A Subaru whitecoat called it: "The good feeling of matching the car to your rhythm and being able to go where you want to go."
And it works, according to the seat of Bhagaloo's pants; he described the steering as well-weighted ("pleasantly heavy" were his exact words) with no perceptible dead spot.
In addition to traction control with limited slip, the new WRX has, for the first time in a Subaru, active torque vectoring that brakes the inside front wheel under hard cornering, thus transferring the torque to the outside front wheel, reducing understeer and making the new WRX a lot of fun to drive.
Bhagaloo and his fellow scribes spent the afternoon running the new WRX through a gymknana course laid out by Subaru.
“For a family sedan, it definitely has a harder side,” he reported,” but it’s very well balanced under pressure.”
The new WRX is only 15mm longer than its predecessor, on a 25mm longer wheelbase, but the A pillar has been moved forward by a huge 200mm, making the cabin way bigger than before - and bigger than those of the competition, according to Bhagaloo.
"This is a big car," he said, "way bigger than the German competition, with very comfortable sports bucket seats, remarkable rear leg-room and a cavernous 460-litre boot."
That's 100 litres more than its predecessor could boast, and even then the rear seat-backs can be folded flat for extra luggage space.
Full leather trim is complemented by red contrast stitching, a flat-bottomed steering wheel, soft-touch surfaces and faux carbon-fibre dashboard finish.
New-look dials and controls with two colour display screens provide various information readouts including fuel economy and boost pressure.
Standard kit includes automatic headlights with self-levelling LED elements, automatic wipers, daytime running lights, privacy glass, an electric sunroof and 17" alloys running 235/45 Dunlop SP Sport Maxx RT tyres.
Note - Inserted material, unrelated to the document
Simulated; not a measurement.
{"formula": "LaSb", "space_group": "Fm-3m", "property": "relaxed structure and ground state", "method": {"name": "vdW-DF2", "program": "VASP 6.6.1", "in_general": "The crystal is relaxed with density functional theory in VASP, a plane-wave PAW code, using vdW-DF2, a nonlocal van der Waals functional, with spin. DFT starts from a learned potential's guess (PET-MAD or PET-OMat) where that lies near the starting structure, and from the starting structure too where the guess goes far. A few collinear magnetic orders are tried wherever a moment survives, and the relaxation keeps the starting symmetry unless such an order lowers it. All this is at 0 K, for perfectly ordered crystals, without zero-point energy, spin–orbit coupling or a Hubbard U. VASP gives the energies, forces and stresses, and our own optimiser moves the atoms and the cell, with the stress corrected for the finite cutoff."}, "values": {"volume_Å3_per_atom": 38.04, "density_g_per_cm3": 5.69, "formation_energy_eV_per_atom": -1.31, "band_gap_eV": 0.0, "magnetic_order": "none"}, "structure": {"cell": {"a": 6.726}, "sites": [["La", "4a", 0, 0, 0], ["Sb", "4b", 0.5, 0.5, 0.5]], "relaxed_in": "vdW-DF2", "starting_structure": "a measured one from the Crystallography Open Database", "before_relaxation": {"space_group": "Fm-3m", "cell": {"a": 6.49}, "sites": [["La", "4a", 0, 0, 0], ["Sb", "4b", 0.5, 0.5, 0.5]]}}, "measured": ["Measured at an unlisted temperature: a = 6.490 Å (Abdusalyamova et al., Journal of the Less-Common Metals 166, 221, 1990; COD 1537613). The relaxed volume is 11.3% larger."], "notes_on_the_results": {"notes": ["Relaxed LaSb: space group Fm-3m, 2 atoms in the primitive cell, 38.04 Å³ per atom, 5.69 g/cm³", "Neighbours: La has 6 Sb at 3.36 Å [octahedron]. Sb has 6 La at 3.36 Å [octahedron].", "Formation energy: −1.310 eV per atom, from double hcp La (space group P6_3/mmc) and rhombohedral Sb (space group R-3m).", "Magnetism: no moments. No lower state came from starting with parallel spins.", "Band gap (vdW-DF2): none, or under 0.05 eV, as the valence and conduction bands touch or nearly do. They are at most 0.01 eV apart, and the search goes no further. The density of states at the Fermi level, averaged over about 0.1 eV, is 0.04 per eV per atom."]}, "run_times": {"this_calculation": ["VASP, vdW-DF2 single point, 3 runs (2 atoms, light settings): from 18 s (8×8×8 k-mesh) to 57 s (4×4×4 k-mesh, spin-polarised) on 16 vCPUs, summing to 1.8 min.", "The learned potential PET-OMat, finite-difference Hessian to precondition DFT's relaxation, 2 runs (2 atoms): 9 s each on 4 vCPUs (Intel Xeon).", "VASP, vdW-DF2 relaxation, 2 runs (2 atoms, 3 steps): 79 s (9×9×9 k-mesh) and 5.0 min (11×11×11 k-mesh) on 16 vCPUs.", "VASP, vdW-DF2 single point with band energies (2 atoms, 8×8×8 k-mesh, bands at 254 k-points): 58 s on 16 vCPUs (AMD EPYC).", "Together these used 2.5 vCPU-hours."]}}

Then there's keyless access with push-button starting, a six-speaker multimedia audio system with USB and auxiliary connectivity, voice control, Bluetooth, red ambient lighting and a full-colour multi-information display with readouts for fuel efficiency, trip information, audio details and a new boost gauge.
A rear-view camera is standard issue, as are cruise control and automatic aircon.
Available accessories include satellite navigation, a sports exhaust system and the STI body kit.
The final word is Bhagaloo’s:"This is not a pocket rocket like the VW Golf R or Audi S3 - it's a hot family sedan - and at the price there's not much to compare with it."
WRX Premium - R449 000
WRX Premium Sport Lineartronic CVT - R469 000
The new Subaru WRX comes with a three-year or 100 000km warranty and three-year or 75 000km maintenance plan, which can be optionally extended at purchase. Service intervals are 15 000 km.